1p | 1 | 1 | 1 | 1 | 1 | 1 | 1 | 1 |

2p | 1 | 2 | 2 | 2 | 2 | 2 | 2 | 2 |

With only 1p coins, 2p can be expressed with 1p+1p. 2p can be expressed with a 2p coin as well, which gives 2 possibilities, but with all additional coins the result remain the same. We continue this pattern for 3, 4 and 5 pence:

Target | only 1p | ≤ 2p | ≤ 5p | ≤ 10p | ≤ 20p | ≤ 50p | ≤ 100p | ≤ 200p |
---|---|---|---|---|---|---|---|---|

1p | 1 | 1 | 1 | 1 | 1 | 1 | 1 | 1 |

2p | 1 | 2 | 2 | 2 | 2 | 2 | 2 | 2 |

3p | 1 | 2 | 2 | 2 | 2 | 2 | 2 | 2 |

4p | 1 | 3 | 3 | 3 | 3 | 3 | 3 | 3 |

5p | 1 | 3 | 4 | 4 | 4 | 4 | 4 | 4 |

Now that we have an intuition of the table creation process, we can draw some conclusions. The first conclusion is that the first column is always one, meaning that there is only one way to form a target \(n\) with the use of \(n\) times 1p coins.

The second conclusion is that we always walk from left to right. If the corresponding coin fits into the target amount we build the value of the cell by adding the number of ways we can form the target without using the coin (the cell to the left) plus the number of ways we can form \(\text{target}-\text{columnValue}\), i.e. the number of ways to form the remainder if we subtract the coin from the target. If the corresponding coin does not fit, we just copy over the value from the cell to the left.

As an example take the last line with target 5p.
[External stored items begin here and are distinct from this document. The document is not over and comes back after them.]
Ni6RuZn (I41/amd), (103) surface / r2SCAN meta-GGA / surface formation energy 2.21 J/m2
La8Ti7IrNb7WO48 (P1) / r2SCANh / calculated band gap including spin-orbit coupling 1.77 eV / crystal density 5.95 g cm⁻³ / decomposition energy ΔE_d (compound minus competing phases) 12 meV per atom
Sc2O3 (Pbcn, No. 60) / r2SCAN meta-GGA / shear modulus 94 GPa / modulus of elasticity in tension 242 GPa; vs experiment: Sc2O3 (Ia-3): shear modulus = 90.5 GPa (on a polycrystal), Young's modulus = 221 GPa
IrBa4 (I41/amd, No. 141) / r2SCAN+rVV10 / atomic volume 46.8 Å3/atom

First-principles data

[OFR2] IrRu₃ in Pmmm: formation energy = 0.0 eV per atom
[SevenNet-0 (machine-learned potential)] MAX-phase Hf₂SnN: formation energy = -1.1 eV per atom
Calculated properties

[PBEsol] rock-salt barium selenide, at a pressure of 4 GPa: computed bandgap = 1.60 eV [experimental value: BaSe (Fm-3m) at ambient pressure: band gap 3.58 eV]
[LDA] C49 zirconium disilicide: computed bandgap = 0.00 eV [experimental value: band gap 0 eV (metallic, no gap)]
[PBEsol] ordered In0.75Ga0.25N [No. 166]: computed bandgap = 0.32 eV
[HSE06@PBE] chalcopyrite NaPN2 [No. 122], biaxial ε_∥ = +3%, (001) plane: computed bandgap = 5.97 eV
[mBJ] YGaN2 [No. 156]: computed bandgap = 2.24 eV
[PBEsol+D3] ordered Ga0.5Al0.5N [No. 123], biaxial ε_∥ = -1.2%, (001) plane: computed bandgap = 1.07 eV
[PBEsol] HgZnP [F-43m]: computed bandgap = 0.00 eV
[r2SCAN] ordered Hf0.5Zr0.25Ti0.25N [No. 99]: computed bandgap = 0.00 eV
crystal & space group & functional & result \\
\hline
Li2BeF4 & R-3 & hybrid DFT (HSE06) & computed band gap 10.1 eV \\
cubic Ba2 O6 Sb1 Sc1 & No. 225 & diffusion Monte Carlo on cohesion (with LDA's fixed nodes) & cohesive energy by diffusion Monte Carlo 5.65 eV per atom \\
orthorhombic Fe6 Nb1 Sb4 Ti3(201) slab & No. 35 & DFT (r2SCAN) & surface energy 1.5 J/m2 \\
triclinic Cu2 Ni1 O5 W1 & No. 2 & r2SCAN+U & largest atomic moment 1.70 μB; magnetisation 0.00 T; lead of parallel spins over the best other order -3.8 meV per magnetic atom \\
MoSbS4 & P3 & r2SCAN+rVV10 & volume 21 Å³/atom \\
orthorhombic Ir2 O6 Pt1 & No. 58 & DFT (r2SCAN) & formation energy -0.8 eV/atom \\
monoclinic Ga1 O2 Sn1 & No. 12 & r2SCAN+rVV10 & volume 15 Å³/atom \\
rhombohedral Ca1 Mg2 O4 V1 & No. 166 & r2SCAN+U & gain of a spin spiral over the lowest collinear order 8.2 meV per magnetic atom; twist of the spin spiral 388 ° per nm; period of the spin spiral 9 Å; angle from collinear of the spiral's nearest spins that turn 60 ° \\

When the second transition state in the aqueous cleavage of the Si-Si bond of SiH2(OH)-Si(SiH3)3 (a cluster model of silicon) by HF2⁻ (3 further explicit waters, etchant at 1 mol/L, associative path; at this point: Si-Si breaks) is calculated with B3LYP-D4/C-PCM, the Si–Si distance to the leaving group is 2.991 Å and the magnitude of the imaginary frequency ν‡ is 34 cm-1.
When the transition state for gas-phase oxidative addition of Si2H6 to Rh(CH2CHCH2)(CO) to give Rh(CH2CHCH2)(SiH3)2(CO) (via the spin-singlet route) is calculated with ωB97X-D3(BJ), the interatomic distance of the Si–Si bond undergoing cleavage is 2.51 Å, the Si-Si Mayer bond order (breaking bond) is 0.62, the Rh-Si distance (shorter forming bond) is 2.31 Å, the Rh-Si Mayer bond order (shorter forming bond) is 0.62, the Rh-Si distance (longer forming bond) is 2.44 Å and the Rh-Si Mayer bond order (longer forming bond) is 0.58.
When the first transition state in the aqueous cleavage of the Si-Si bond of Si(SiH3)2(OH)-SiH3 (a cluster model of silicon) by HF2⁻ (no further explicit waters, etchant at 1 mol/L, associative path; at this point: Si-F forms and H transfer) is calculated with B3LYP-D4/C-PCM, the Si–Si distance to the leaving group is 2.370 Å, the magnitude of the imaginary frequency ν‡ is 141 cm-1, the length of the forming Si–F bond is 2.326 Å and the ∠(forming bond, bond to LG) is 173 °.
When the second intermediate in the aqueous cleavage of the Si-Si bond of Si(OH)3-SiH3 (a cluster model of silicon) by F⁻ (6 further explicit waters, etchant at 1 mol/L, associative path; at this point: with the bond broken and a new group on the center) is calculated with B3LYP-D4/C-PCM, the Si–Si distance to the leaving group is 4.249 Å, the silicon–fluorine distance in the new bond is 1.616 Å and the bond angle between the newly attached and departing groups is 95 °.
We ran B3LYP-D4/C-PCM on the second transition state in the aqueous cleavage of the Si-Si bond of SiH-Si under the dimer of a nine-atom cage cut from Si(100) and capped with H (a cluster model of silicon) by HF (3 further explicit waters, etchant at 1 mol/L, direct path with no adduct; at this point: 2 H transfers) and found that its Si–Si distance to the leaving group is 4.475 Å and its magnitude of the imaginary frequency ν‡ is 568 cm-1.
We ran B3LYP-D4/C-PCM on the third intermediate in the aqueous cleavage of the Si-Si bond of Si(OH)3-SiH2OH (a cluster model of silicon) by water (3 further explicit waters, in pure water, associative path; at this point: with the bond broken and a new group on the center) and found that its Si–Si distance to the leaving group is 3.967 Å.
We ran B3LYP-D4/C-PCM on the second intermediate in the aqueous cleavage of the Si-Si bond of Si(SiH3)2(OH)-SiH3 (a cluster model of silicon) by HO2⁻ (keeping its O-O bond) (3 further explicit waters, etchant at 1 mol/L, associative path; at this point: with the bond broken and a new group on the center) and found that its Si–Si distance to the leaving group is 4.162 Å.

The first column is 1 as stated before and the second column is \(\text{target}-\text{columnValue}=5p-2p=3p\), which we already have calculated. That means we can simply lookup the value from the table, which is two here. This algorithm can now be implemented quite easily in JavaScript:

function solution(target) { var coins = [1, 2, 5, 10, 20, 50, 100, 200]; var table = new Array(target + 1); for (var i = 0; i <= target; i++) { table[i] = new Array(coins.length); table[i][0] = 1; } for (var i = 0; i <= target; i++) { for (var j = 1; j < coins.length; j++) { table[i][j] = table[i][j - 1]; if (coins[j] <= i) table[i][j]+= table[i - coins[j]][j]; } } return table[i-1][j-1]; }

This approach works totally fine and computes the results within miliseconds. But the solution isn't perfect yet. We can turn the bottom-up approach into a top-down approach and skip a table creation. All that is needed is a 1d array, and we create column after column in-place, since we only depend on smaller values that are calculated earlier. At the end the array will represent the last column of the table. So how do we get to the solution? For ease of use we define 0p to be 1, which makes it easier to lookup direct coin-changes without a hard-coded check and as arrays are zero-indexed anyway this makes the algorithm even smoother. After that we start with a 1p coin. As before, we can express any amount exactly one time with 1p coins:

Target | only 1p |
---|---|

0p | 1 |

1p | 1 |

2p | 1 |

3p | 1 |

4p | 1 |

5p | 1 |

When we go ahead and focus on a 2p coin, we can't make changes for any value less than 2p. But for any other target value, we can create the difference of the target value and the coin value 2p. That means we take away 2p and lookup the rest in the table, which is lower than 2p and is already known. After we go through all possible target values this way, we get:

Target | ≤ 2p |
---|---|

0p | 1 |

1p | 1 |

2p | 2 |

3p | 2 |

4p | 3 |

5p | 3 |

At the end we only have a 5p coin. Using it, we can skip all values below 5p again. But 5p itself can be expressed by one more 5p coin, which results in the final table:

Target | ≤ 5p |
---|---|

0p | 1 |

1p | 1 |

2p | 2 |

3p | 2 |

4p | 3 |

5p | 4 |

So what we did here is, we ran over all coins. For each coin value, we started with the current value and went to the target value. Each entry of the array is then the previous value plus the number of ways the amount can be expressed, when the coin value is already excluded. When implemented, this results in the following pretty piece of code:

function solution(target) { var coins = [1, 2, 5, 10, 20, 50, 100, 200]; var table = new Uint32Array(target + 1); table[0] = 1; for (var i = 0; i < coins.length; i++) { for (var j = coins[i]; j <= target; j++) { table[j]+= table[j - coins[i]]; } } return table[target]; }

It's fun to see that two derivations result in a pretty similar implementation. Only the loops are swapped and matrix preparation is a bit different.